_DIRECTIONS_
According to the text on coding "Pot" in an ANOVA model, how many pots should there be with 2 levels of A and 2 levels of B, replicated 5 times?

How you code “Pot” depends on how you execute the experiment. If you have 2 levels of A and 2 levels of B, replicated 5 times, then you should have 2*2*5=20  pots, assume the 2 time measurements are take twice from the same pot. Then you could write an ANOVA model of the form

aov( ~  Treatment A * Treatment B * Time + Replicate + Error(Treatment A : Treatment B : Replicate))

 since the combination of A,B and Rep uniquely identify Pot. Otherwise, you could assign a id to each pot. 

Myself, I would run something like

aov( ~  Treatment A * Treatment B * Time + Replicate +  Replicate:Treatment + A:Treatment B)

If (Treatment A * Treatment B * Replicate) not significant, relative to EMS, then I would recalculate using 

aov( ~  Treatment A * Treatment B * Time)

It’s not unreasonable for Replicate effects to be 0, and this analysis would give you a bit more error df and a non-significant test suggests that Treatment A:Treatment B:Replicate MS == EMS, so there is only one error term needed for treatment comparisons.

_STORED DATA_
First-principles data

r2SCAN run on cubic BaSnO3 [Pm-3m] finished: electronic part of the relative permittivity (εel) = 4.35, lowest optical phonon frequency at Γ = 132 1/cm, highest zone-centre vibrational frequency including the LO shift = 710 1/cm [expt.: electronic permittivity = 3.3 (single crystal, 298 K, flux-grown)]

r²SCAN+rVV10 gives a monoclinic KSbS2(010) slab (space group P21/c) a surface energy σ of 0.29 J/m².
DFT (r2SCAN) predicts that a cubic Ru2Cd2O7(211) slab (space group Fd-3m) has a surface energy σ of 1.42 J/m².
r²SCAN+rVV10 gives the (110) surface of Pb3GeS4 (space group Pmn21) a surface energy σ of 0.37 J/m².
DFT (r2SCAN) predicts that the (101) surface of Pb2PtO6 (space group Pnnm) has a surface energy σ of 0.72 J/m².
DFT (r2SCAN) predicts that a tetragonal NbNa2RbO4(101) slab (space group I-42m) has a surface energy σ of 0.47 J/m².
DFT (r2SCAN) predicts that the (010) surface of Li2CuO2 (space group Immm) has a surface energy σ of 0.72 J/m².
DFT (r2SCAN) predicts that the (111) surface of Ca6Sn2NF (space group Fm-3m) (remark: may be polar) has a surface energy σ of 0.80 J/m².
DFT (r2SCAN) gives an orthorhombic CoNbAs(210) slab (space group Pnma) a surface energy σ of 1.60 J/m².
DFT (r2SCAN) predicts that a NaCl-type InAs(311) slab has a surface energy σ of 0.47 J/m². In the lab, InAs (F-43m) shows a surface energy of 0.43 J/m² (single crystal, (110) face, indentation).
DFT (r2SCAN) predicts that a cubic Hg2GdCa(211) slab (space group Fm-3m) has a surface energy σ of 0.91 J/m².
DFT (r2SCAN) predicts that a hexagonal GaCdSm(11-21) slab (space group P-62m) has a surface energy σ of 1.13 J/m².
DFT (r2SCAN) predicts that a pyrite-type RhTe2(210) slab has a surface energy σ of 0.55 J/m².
==
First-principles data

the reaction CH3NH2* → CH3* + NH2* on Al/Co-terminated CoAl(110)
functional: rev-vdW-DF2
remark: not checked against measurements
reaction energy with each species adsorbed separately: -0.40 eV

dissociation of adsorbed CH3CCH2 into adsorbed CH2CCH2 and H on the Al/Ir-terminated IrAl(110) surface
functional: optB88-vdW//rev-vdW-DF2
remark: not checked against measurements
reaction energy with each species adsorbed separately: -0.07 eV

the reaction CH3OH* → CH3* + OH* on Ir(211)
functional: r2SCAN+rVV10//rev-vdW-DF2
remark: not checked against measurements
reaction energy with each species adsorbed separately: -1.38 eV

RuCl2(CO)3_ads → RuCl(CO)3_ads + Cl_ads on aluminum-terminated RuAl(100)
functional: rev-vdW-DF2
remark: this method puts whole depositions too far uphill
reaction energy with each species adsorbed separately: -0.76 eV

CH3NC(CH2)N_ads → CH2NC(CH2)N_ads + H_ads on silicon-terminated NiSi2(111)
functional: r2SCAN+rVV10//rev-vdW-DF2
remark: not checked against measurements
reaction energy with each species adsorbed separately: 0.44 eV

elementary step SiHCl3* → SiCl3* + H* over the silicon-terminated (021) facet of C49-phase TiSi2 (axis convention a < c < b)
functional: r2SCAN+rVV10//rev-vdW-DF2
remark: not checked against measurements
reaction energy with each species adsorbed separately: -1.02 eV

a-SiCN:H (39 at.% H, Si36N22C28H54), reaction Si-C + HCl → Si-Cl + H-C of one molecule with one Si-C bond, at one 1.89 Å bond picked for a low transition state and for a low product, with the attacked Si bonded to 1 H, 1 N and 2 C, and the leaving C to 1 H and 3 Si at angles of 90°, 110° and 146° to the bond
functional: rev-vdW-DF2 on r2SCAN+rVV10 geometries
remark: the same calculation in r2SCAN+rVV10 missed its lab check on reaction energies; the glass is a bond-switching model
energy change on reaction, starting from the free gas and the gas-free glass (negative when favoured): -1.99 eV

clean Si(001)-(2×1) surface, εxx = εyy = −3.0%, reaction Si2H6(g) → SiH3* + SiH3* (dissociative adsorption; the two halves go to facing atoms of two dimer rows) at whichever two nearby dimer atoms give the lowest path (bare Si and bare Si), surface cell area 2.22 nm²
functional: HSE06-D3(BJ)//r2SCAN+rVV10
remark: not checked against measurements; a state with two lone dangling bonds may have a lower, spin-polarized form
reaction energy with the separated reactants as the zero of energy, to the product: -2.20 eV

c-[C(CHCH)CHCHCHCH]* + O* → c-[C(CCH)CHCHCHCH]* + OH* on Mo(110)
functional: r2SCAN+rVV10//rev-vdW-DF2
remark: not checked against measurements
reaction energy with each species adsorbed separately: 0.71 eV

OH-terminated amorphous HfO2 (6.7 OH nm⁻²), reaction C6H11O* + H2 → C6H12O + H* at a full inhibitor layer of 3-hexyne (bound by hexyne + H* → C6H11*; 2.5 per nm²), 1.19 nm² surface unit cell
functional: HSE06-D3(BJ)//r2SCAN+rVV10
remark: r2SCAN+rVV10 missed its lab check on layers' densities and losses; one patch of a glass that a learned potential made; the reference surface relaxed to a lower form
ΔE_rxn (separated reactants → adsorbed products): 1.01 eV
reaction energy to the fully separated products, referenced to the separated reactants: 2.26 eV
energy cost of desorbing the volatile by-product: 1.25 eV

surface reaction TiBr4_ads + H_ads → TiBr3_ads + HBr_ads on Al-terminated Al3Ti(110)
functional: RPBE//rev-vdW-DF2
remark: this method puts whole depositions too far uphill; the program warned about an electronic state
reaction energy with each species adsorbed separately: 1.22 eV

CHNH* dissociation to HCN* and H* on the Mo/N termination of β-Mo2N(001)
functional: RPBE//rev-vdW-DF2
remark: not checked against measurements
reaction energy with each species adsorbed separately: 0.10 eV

_EXPECTED ANSWER_
20 pots